The economy has crashed, the political freedoms have diminished, the movie industry has declined. Hong Kong has moved on. You are old school, old hat, old news, a reminder of decadences no longer affordable or wanted. You still pack them in at concerts, but former comrades John Woo and Chow Yun-Fat have fled for Hollywood; directors Chen Kaige and Wong Kar Wai are no longer calling. Your post-Happy film career reads like an opium haze. In Double Tap (1999), you are a gun-toting psycho: nine parts mope and one part drama queen breakdown. In the To Catch a Thief-wannabe Okinawa Rendezvous (2000), given the opportunity to play off the likes of Faye Wong (Chungking Express) and Tony Leung Ka-Fai (The Lover), you sleepwalk. On and on, we hear reports of your depressions, your temper tantrums on set. Once Mercury, you are now the tired harridan.

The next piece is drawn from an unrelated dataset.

We ran PET-OMat-S+D3(BJ) (machine-learned potential) on Na2CdCl2Br2 [I4/mmm] (remark: without LO-TO splitting) and found that its highest zone-center phonon is 272 cm⁻¹.
When SnGeO4 [I-4m2] (at 5 GPa) is calculated with DFT-PBEsol, the volume is 12 Å³ per atom.
We ran hybrid DFT (HSE06) on BaCuIrZn [R3m] and found that its density of states within about 0.2 eV of the Fermi level is 0.383 states/eV per atom and its mean Fermi velocity is 5.752 10⁵ m/s.
When Ga<sub>2</sub>Pd<sub>2</sub>YZn [P-3m1] is calculated with DFT-PBEsol, the formation energy is -0.7 eV per atom.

And thus two empty years pass after Okinawa, as tabloids scream tales of permanent retirement, rocky times with your partner Daffy Tong — for you have officially come out, and even though everyone knew the truth, the mystery has vanished. But you have one last regeneration up your perfumed sleeve: a new album, a wildly successful concert tour, and a Sixth Sense ripoff, Inner Senses (2002), in which you find a new direction. You play a grounded, mature psychologist — rich irony for a man who breathed life into characters who would flee screaming from self-examination. And yet, in the modulations of your performance, we see the old Leslie, uncertain of living, haunted by ghosts — it is always ghosts with you, for a man out of time and step with the world is mere inches from being a ghost himself. The film concludes with you perched on a rooftop, driven to insanity, ready to jump. In the world of film and happy endings, you are granted a reprieve — a woman who loves you, faith dragging you from the brink. A heartfelt embrace, another dawn, another syrupy love song.